The fact is, in March 2011 the auditor’s office became aware of additional trust funds that might not have reimbursed the general fund for expenses covering a period of 15 years. Staff’s attention was then diverted from the CAFR preparation and audit to review trust accounts that were suspect.
The fact is, the reconciliations were completed and agenda items were prepared for the May 10, 2011, board meeting; however the agenda item was deferred to the following month until a full board would be available to hear the items. Therefore, a letter was hand delivered to the Board of Supervisors office on May 16, 2011 advising the board there appeared to be a significant amount of funds due to the general fund. Since there was an action item to move forward with layoffs scheduled for May 24, 2011, it was important for the board to be able to make a decision on the agenda item with full knowledge of what the auditor’s office had found.
The fact is, in the June 7, 2011, Board of Supervisors meeting, the board was advised the Department of Social Services Admin Trust fund owed the general fund $9,000,000 in unrecovered expenses. They were also advised further reconciliations should continue back to the 99/00 fiscal year but there was insufficient staff to complete the task.
The fact is, in the June 7, 2011, Board of Supervisors meeting, the board was advised of the auditor’s office reconciliation of the Child Support Services trust fund for fiscal years ending 99/00 to 10/11 and determined $1,175,329 in expenses paid by the general fund had not been recovered from the trust accounts.
The fact is, in the June 7, 2011, Board of Supervisors meeting, the board was advised of a reconciliation dating back to the 06/07 fiscal year reflected $1,000,781 of expenses paid by the general fund had not been recovered from the Department of Social Services Tanf Incentive trust fund.
The fact is, the board was made aware there were additional trust funds needing reconciliation. Madera County had 800-plus funds in the 09/10 fiscal year, while similar counties only maintain 100 funds.
The fact is, for six months prior to the budget hearings in August 2011, the board was advised that any further cuts to the auditor’s office would render the department non-functional.

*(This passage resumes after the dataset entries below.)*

DFT results

[mBEEF] RuCo3Ir (R3m, No. 160) (remark: doubtful: it includes the strain energy of another functional's geometry): formation energy from the elements = 0.08 eV atom⁻¹
[DFT-HSE06] AgI3 (R-3m), at 6 GPa: calculated direct band gap = 0.401 eV
[DFT (LDA)] C6H22Br4N2Sn (P-1, No. 2): orientationally averaged effective hole mass (harmonic average) = 2.357 m_e
[DFT-HSE06] Tl3Al9N2 (P-3m1, No. 164): DOS within ~0.4 eV of EF = 0.305 states/eV per atom
[DFT-r2SCAN] Al2Ga3N4P (R3m, No. 160), +2.4% strain applied along the [0001] axis: ⟨ε⊥⟩ = -0.442 %
[DFT-PBEsol] YAgRb2F6 (Fm-3m, No. 225): median energy of optical excitations = 12.84 eV
[SCAN] Pt2CoSc3 (P4/mmm, No. 123), (001)-plane biaxial strain: +0.75% (remark: doubtful): electron spin polarization in an energy window around EF = 28.39 %, maximum atom-resolved spin moment = 1.411 μB
[PET-OMat-S (machine-learned potential)] Fe4CoNi2 (Fmm2), +1% biaxial strain in the (001) plane: average volume per atom = 11.5 Å3/atom
[evGW@r²SCAN] SnCl2F (I4/mmm): calculated direct band gap = 4.986 eV
[DFT-PBEsol] AlAu2Pd2 (I4/mmm, No. 139): DOS within ~0.2 eV of EF = 0.294 states/eV per atom
[SevenNet-l3i5 (machine-learned potential)] Mg5Hg3S7Se (P3m1, No. 156), (0001)-plane biaxial strain: -2%: elastic strain energy = 5.626 meV per atom, mean biaxial stress (tension positive) = -1.825 GPa
[PET-OMat-S (machine-learned potential)] PdAu5 (P4/mmm, No. 123): formation energy from the elements = -0.05 eV atom⁻¹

The fact is, in August 2011, the board was advised of the completion of the 09/10 fiscal year audit that was due March 31 (five months late). They were also advised the 10/11 fiscal year would be the first year since GASB 34 had been implemented that Madera County would be able to close their books, prepare the financial statements and the outside auditors would be able to start the audit in a timely manner. The outside auditors were scheduled to come in December 2011. The fact that the auditor’s office had caught up on all of the audits was conveniently left out of the public comment statement made at the Jan. 28, 2014, Board of Supervisor’s meeting.
The fact is, during the Aug. 16, 17 and 18, 2011, budget hearings, the board voted 3-2 to cut the auditor’s office by three additional persons.
The fact is, Supervisor(s) Rogers and Wheeler initiated the 3-2 vote to further cut the auditor’s office, making the department’s ability to meet state/federal mandates while supporting the county departments untenable.
The fact is, Supervisor(s) Max Rodriguez and Ronn Dominici attempted to make sure the auditor’s office would get the staffing it needed. They were the two dissenting votes on the item.
In closing, I cannot speak to what happened prior to my arrival in Madera County, nor can I speak to what has happened since I left office. This is not an endorsement of any candidate. I am only responding to a statement made in public session by a board member that is not only a huge disservice to the team that worked so diligently to bring the county into compliance, but the statement was not an accurate portrayal of the facts.